◆ What to work on ◆
Each line that contains the word "powder" counts once; give the total for the records below and nothing else.

◆ Supplied records ◆
bare NiSi (010) substrate (Pnma axes, b < a, c), surface Ni atom (bonded to 4 Si, and to Cl of the adsorbate; 0.1 Å above the adsorbate-free surface's top heavy atom) beside reacted AlMeCl2 (split into AlCl2 (on Ni and Si) and CH3 (on Si)), adsorption density 0.89 nm⁻² by r2SCAN on r2SCAN+rVV10 geometries (remark: the thin slab distorts; the surface is metastable, as it has a lower form; other products may be lower) -> Bader effective charge of nickel in the ground state -0.35 e, Ni Bader charge (core-hole state, incl. hole charge) 0.01 e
Within r²SCAN with HSE06 band edges, the Pt3Cd–amorphous Al2O3 interface (remark: a learned potential made the glass; doubtful) is found to have a hole barrier of 3.58 eV. Within r²SCAN with HSE06 band edges, MnRu on amorphous Al2O3 (remark: a learned potential made the glass; doubtful) is found to have a hole barrier of 4.08 eV. Within r²SCAN with HSE06 band edges, the Ru3Hf–amorphous Al2O3 interface (remark: a learned potential made the glass; doubtful) is found to have a hole barrier of 4.00 eV. Within r²SCAN with hybrid band edges, amorphous Hf0.5Sn0.5O1.22N0.52/GaN (remark: a learned potential made the glass) is found to have a hole barrier of 0.302 eV. the Mg3Hf–amorphous Al2O3 interface was studied in r²SCAN with HSE06 band edges (remark: a learned potential made the glass; doubtful), where its hole barrier equals 4.96 eV. Within r²SCAN with hybrid band edges, amorphous Ti0.9Ga0.1O1.95/GaN (remark: a learned potential made the glass) is found to have a hole barrier of 0.884 eV. the Nb3Ti–amorphous HfO2 interface was studied in r²SCAN with HSE06 band edges (remark: a learned potential made the glass; doubtful), where its hole barrier equals 4.10 eV. Ta3Ni on amorphous HfO2 was studied in r²SCAN with HSE06 band edges (remark: a learned potential made the glass; doubtful), where its hole barrier equals 4.02 eV.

Calculated properties

rhombohedral Pb2SnBr6 (R-3m, No. 166) by rVV10 => volume 35.2 Å³ per atom
trigonal ScInPbCl6 (P312, No. 149) by PET-OMat-S (machine-learned potential) => volume 33.3 Å³ per atom
rhombohedral Cs2Sn2O3 (R-3m, No. 166) by MACE-MPA-0 (machine-learned potential) => volume 29.1 Å³ per atom; vs experimental value: Cs2Sn2O3 (Pnma): volume 26.63 Å³/atom (diffraction)
rhombohedral HfPt2S6 (R-3, No. 148) by HSE06+D3(BJ) => volume 19.0 Å³ per atom
monoclinic BaSrMg2Zn4Ge4 (C2/m, No. 12) by PET-OMat-S (machine-learned potential) => volume 21.9 Å³ per atom
trigonal KNaSnF6 (P312, No. 149) by MS1 => volume 17.7 Å³ per atom; vs experimental value: KNaSnF6 (Pna21): volume 15.98 Å³/atom (diffraction)
orthorhombic TaPd5 (Cmmm, No. 65), +0.8% (010) biaxial strain by DFT-HSE06 => volume 15.2 Å³ per atom
tetragonal MnAlSi (I4/mmm, No. 139) by PET-OMat-S (machine-learned potential) => volume 13.7 Å³ per atom
monoclinic TeSe2 (C2/m, No. 12), +2% [001] uniaxial strain by optB86b-vdW (remark: doubtful: it relaxed to a cell whose proportions differ from the given one's by over 8%) => volume 26.9 Å³ per atom
orthorhombic PdSb2 (palladium diantimonide) (Pnnm, No. 58), -1.2% [010] uniaxial strain by DFT-PBEsol => volume 23.3 Å³ per atom; vs experimental value: unstrained PdSb2 (Pa-3): volume 22.45 Å³/atom (diffraction)
tetragonal TaRh (P4/mmm, No. 123) by AM05 => volume 15.4 Å³ per atom
tetragonal TaMoVCrC2 (P4mm, No. 99), +1% [110] uniaxial strain by PET-OMat-S (machine-learned potential) => volume 11.7 Å³ per atom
Simulation summary

Nb3Te5Se [Cm] | PBE | DOS within ~0.2 eV of EF: 0.606 states/eV per atom
ordered Ge0.8Si0.2 [R-3m] | PBEsol | cell volume per atom: 22.2 Å3/atom
Cd2AsCl [P3m1], -2.4% equibiaxial strain in (0001) | PBE | direction-averaged in-plane stress σip (positive for tension): -2.033 GPa
spinel Na2WO4, uniaxially strained by -1.5% along [111] | PBE | calculated band gap Eg: 5.11 eV
CoBr2, sheet | r2SCAN | electron affinity (EA): 5.21 eV
Ba3NiSi2O8 [C2/c] | PBE+U | cell volume per atom: 14.5 Å3/atom
TiWO5 [Pmn21], -0.5% equibiaxial strain in (001) | PBE | a: 3.783 Å | b-axis lattice constant: 3.920 Å | unit cell dimension c: 12.71 Å | mass density: 5.494 g/cc | mean nearest-neighbor separation: 1.806 Å | shortest W nearest-neighbour distance: 1.760 Å
Ti2IrPdSi4 [Pm] | r2SCAN | cell volume per atom: 14.5 Å3/atom
Pb2ZrTiO6 [P4mm], P4mm order with 67% unlike pairs | r²SCANh | calculated band gap Eg: 3.51 eV
Ba2CaMoO6 [Fm-3m] | PBE (remark: without LO-TO splitting) | highest phonon wavenumber at q = 0 (without LO–TO splitting): 776 cm-1 [lab value: highest zone-centre phonon 802 cm⁻¹ (powder, Raman)]
BN [Fmm2] | non-SCC DFTB+LJ (tight binding) | calculated direct gap Eg,dir: 3.842 eV [lab value: BN (hexagonal (h-BN), P63/mmc): smallest direct gap 6.45 eV (film, doped, 300 K, photocurrent excitation spectroscopy)]
ordered AlP0.8As0.2 [Imm2] | PBE | a: 3.927 Å | b-axis lattice constant: 19.63 Å | unit cell dimension c: 5.547 Å | mass density: 2.593 g/cc | mean nearest-neighbor separation: 2.393 Å
HfSnO4 [Cmmm], (100) in-plane biaxial strain of +1.6%, no out-of-plane cell relaxation | LDA | me*: 0.34 m₀
ordered TiGe0.5Si1.5 [C2] | PBEsol | DOS within ~0.2 eV of EF: 0.367 states/eV per atom
2H-WSe2 [P63/mmc] | PBE+D3(BJ) | calculated band gap Eg: 0.87 eV [lab value: band gap 1.2 eV (2H)]
IrCo2NiCu4 [P4/mmm] | PET-OMat-S (machine-learned potential) | cell volume per atom: 11.8 Å3/atom
TiPBr, sheet, +1.5% uniaxial strain in its plane, at right angles to a shortest lattice vector | optB88-vdW | workfunction: 5.51 eV
Au4NCl [I-4m2] | PBEsol | DOS within ~0.2 eV of EF: 0.223 states/eV per atom
CsSnCl3 [Pm-3m], in the CsGeCl3 lattice | optB88-vdW (remark: doubtful: the gap is so narrow that the bands may be crossed or inverted) | calculated direct gap Eg,dir: 0.029 eV [lab value: unstrained CsSnCl3 (cubic perovskite, Pm-3m): band gap 2.83 eV (powder, 300 K, UV-visible diffuse reflectance)]
Ti2N [R-3m] | PBE (remark: without LO-TO splitting) | highest phonon wavenumber at q = 0 (without LO–TO splitting): 606 cm-1
B1 LiF, uniaxially strained by -0.5% along [001] | PBE | static relative permittivity: 10.2 [lab value: unstrained LiF (NaCl type, Fm-3m): static permittivity 9.2]
ZrTaCN [P3m1] | LDA | DOS within ~0.2 eV of EF: 0.219 states/eV per atom | mean Fermi speed: 5.324 10⁵ m/s
CoAuSn8 [C222], uniaxially strained by -1% along [100] | PBE | DOS within ~0.2 eV of EF: 0.434 states/eV per atom | E_strained − E_unstrained: 0.679 meV per atom | uniaxial stress σ (positive in tension): -0.841 GPa
InVO4 [I41/a], uniaxially strained by +1.5% along [110] | PBEsol | cell volume per atom: 10.9 Å3/atom [lab value: unstrained InVO4 (Cmcm): volume 13.53 Å³/atom (diffraction)]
r2SCAN+U+rVV10 gives GaMoO₃ (space group R32) a maximum local magnetic moment of 1.69 μ_B and a saturation magnetic polarisation J_s of 0.00 T. r2SCAN+rVV10 predicts that Ca₃Mn₃SnGe₂ (space group Cmme) has a heat of formation of -0.6 eV per atom. r2SCAN with spin-orbit coupling, self-consistent predicts that Ba₂FeOsO₆ (space group Fm3̄m) has a K (self-consistent r2SCAN+SOC) of 7.50 MJ/m³ and an E_MCA per magnetic atom (self-consistent r2SCAN+SOC) of 3.049 meV. hybrid DFT (HSE06) gives LiCu₂NbS₄ (space group I4̄) a theoretical energy band gap of 1.6 eV.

| Crystal | Case | Theory | Remark | ¹⁷⁷Hf HFC principal value A$_{ii}$ (lowest in magnitude) [MHz] | Intermediate-magnitude principal value of the ¹⁷⁷Hf hyperfine tensor [MHz] | ¹⁷⁷Hf A-tensor eigenvalue of largest magnitude [MHz] |
|---|---|---|---|---|---|---|
| monoclinic HfO$_{2}$ | O$_{i}$–H$_{i}$ center, charge 0, spin 1/2, about C1 symmetry, nucleus: Hf with 7 O at 2.03 to 2.26 Å, 2.19 Å from the atom with the most spin | DFT-HSE06 | this charge is never the stable one; the isotropic part lacks core polarization | -12.5 | -13.1 | -14.8 |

Computed values

PBE0@PBE gives indium monophosphide (InP) (under uniaxial strain of -2.25% in the [001] direction, other dimensions fixed) a calculated direct gap Eg,dir of 2.054 eV. In experiments on unstrained InP (zincblende, F-43m), the band gap is 1.34 eV (300 K, direct).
Simulation summary

According to r2SCAN+rVV10, the reaction O-H* + AlMe3 → O-AlMe2* + CH4 (first ligand exchange) on a-SiO₂ at a surface coverage of 4.1 OH/nm² (1.45 nm² cell) (remark: one patch of a glass that a learned potential made) has an E_HOMO (slab, vs. vacuum, after reaction, any gas product removed) of -6.40 eV, a slab LUMO energy relative to vacuum after the reaction step (any gaseous product removed) of -1.92 eV and a change in outward dipole moment per cell from the pre-reaction to the post-reaction surface (any gaseous product removed) of 0.00 e Å.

Simulation summary

crystal & symmetry & case & method & remark & result \\
\hline
Sc4SiAsS2 & P2/m & Zn substituting for Si, 1 in 4 & TM & - & density of states within about 0.4 eV of the Fermi level 0.352 states/eV per atom \\
Ir3RhY2 & #166 & Au_Rh center, substitution level 1/4 & SCAN & - & density of states within about 0.4 eV of the Fermi level 0.705 states/eV per atom \\
MoTa & #12 & (100) face, film 7.9 angstroms in thickness & DFT (r2SCAN) & - & work function 3.89 eV \\
AlAu2Zr3 & #227 & Li_Au center, substitution level 1/8 & r2SCAN+D3(BJ) & doubtful & substitution energy 1.17 eV \\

formula, space group, system, functional, mean atomic volume [Å³ per atom]
In3Al3P5Bi, Cm, -, HISS, 24.3
hexagonal Zr3PtGa5, #189, -, rev-vdW-DF2, 17.5
tetragonal Ir5Al4Ge, #123, "ε_[110] = -1%, uniaxial", HSE06, 13.5
monoclinic Bi2Te2O7, #12, "ε_[100] = +2%, uniaxial", optB86b-vdW, 16.2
Simulation summary

* LaAlN$_2$ in I$\bar{4}$2d, #122: r2SCAN+rVV10 volume 14.0 Å³ per atom
* NaMnCl$_3$ in R$\bar{3}$, #148: r2SCAN+U+rVV10 mass density 2.67 g/cm³, energy above the lowest-energy combination of other phases 4 meV atom⁻¹; vs experiment: density 2.62 g/cm³ (ilmenite type, 293 K, immersion in toluene)
* Mn$_2$FeIrAs$_2$ in P$\bar{4}$m2, #115: DFT-r2SCAN mass density 9.16 g/cm³, atomization energy per atom 4.26 eV/atom, electronic density of states at the Fermi level N(E$_F$) 0.32 per eV per atom
* LiAgIn$_2$Te$_4$ in I$\bar{4}$, #82: DFT-r2SCAN mass density 5.26 g/cm³, energy above the lowest-energy combination of other phases 0 meV atom⁻¹, atomization energy per atom 2.87 eV/atom
* Ti$_4$Co$_9$Be$_5$ in P$\bar{3}$m1, #164: DFT-r2SCAN volume 10.4 Å³ per atom
* Mg$_3$MnS$_4$ in P$\bar{4}$3m, #215: r2SCAN+rVV10 mass density 2.39 g/cm³, energy above the lowest-energy combination of other phases 56 meV atom⁻¹, atomization energy per atom 4.15 eV/atom
* Hf$_3$Te$_2$ in I4/mmm, #139: r2SCAN+D4 mass density 10.43 g/cm³, energy above the lowest-energy combination of other phases -35 meV atom⁻¹, electronic density of states at the Fermi level N(E$_F$) 0.37 per eV per atom
* RbOH·2H$_2$O in Pmm2, #25: r2SCAN+rVV10 mass density 2.76 g/cm³, energy above the lowest-energy combination of other phases 52 meV atom⁻¹, atomization energy per atom 3.55 eV/atom
* Lu$_2$CI$_2$ in R$\bar{3}$m, #166: rev-vdW-DF2 mass density 8.13 g/cm³, energy above the lowest-energy combination of other phases -41 meV atom⁻¹
* V2O5 in P21/m: r2SCAN+rVV10 formation energy per atom -2.46 eV/atom; vs experiment: V2O5 (Pmmn): formation enthalpy -1600 kJ/mol (298 K)
* CsLi2Au2 in I4/mmm: DFT-PBE formation energy per atom -0.32 eV/atom
* LiAgF$_5$ in P4/n, #85: DFT-r2SCAN volume 12.7 Å³ per atom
DFT results

| formula | space group | theory | formation energy [eV per atom] |
|---|---|---|---|
| CoSc3Ge2 | Pnma, orthorhombic | r²SCAN | -0.74 |
| RhMnSb6 | C2/m, monoclinic | r2SCAN+rVV10 | -0.24 |
| Ti8VSn2 | Immm | r²SCAN | -0.18 |
| Tl2CaNpS4 | P2/m | r2SCAN+rVV10 | -1.49 |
| Compound | Space group | System | Theory | Remark | Result |
|---|---|---|---|---|---|
| InGaZnO4 | P2/m | Si on Ga's site next to interstitial F, Ga and Zn ordered in rows, charge +1, spin 1/2, about C1 symmetry, nucleus: Zn with 5 O at 1.95 to 2.17 Å, 2.0 Å from the atom with the most spin | r²SCAN on HSE06 geometries | a lower, rearranged state exists | ⁶⁷Zn electric quadrupole coupling e²qQ/h -22.6 MHz; net unpaired spin inside the atomic Voronoi polyhedron 0.002 electrons |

◆ Exercise solution ◆
2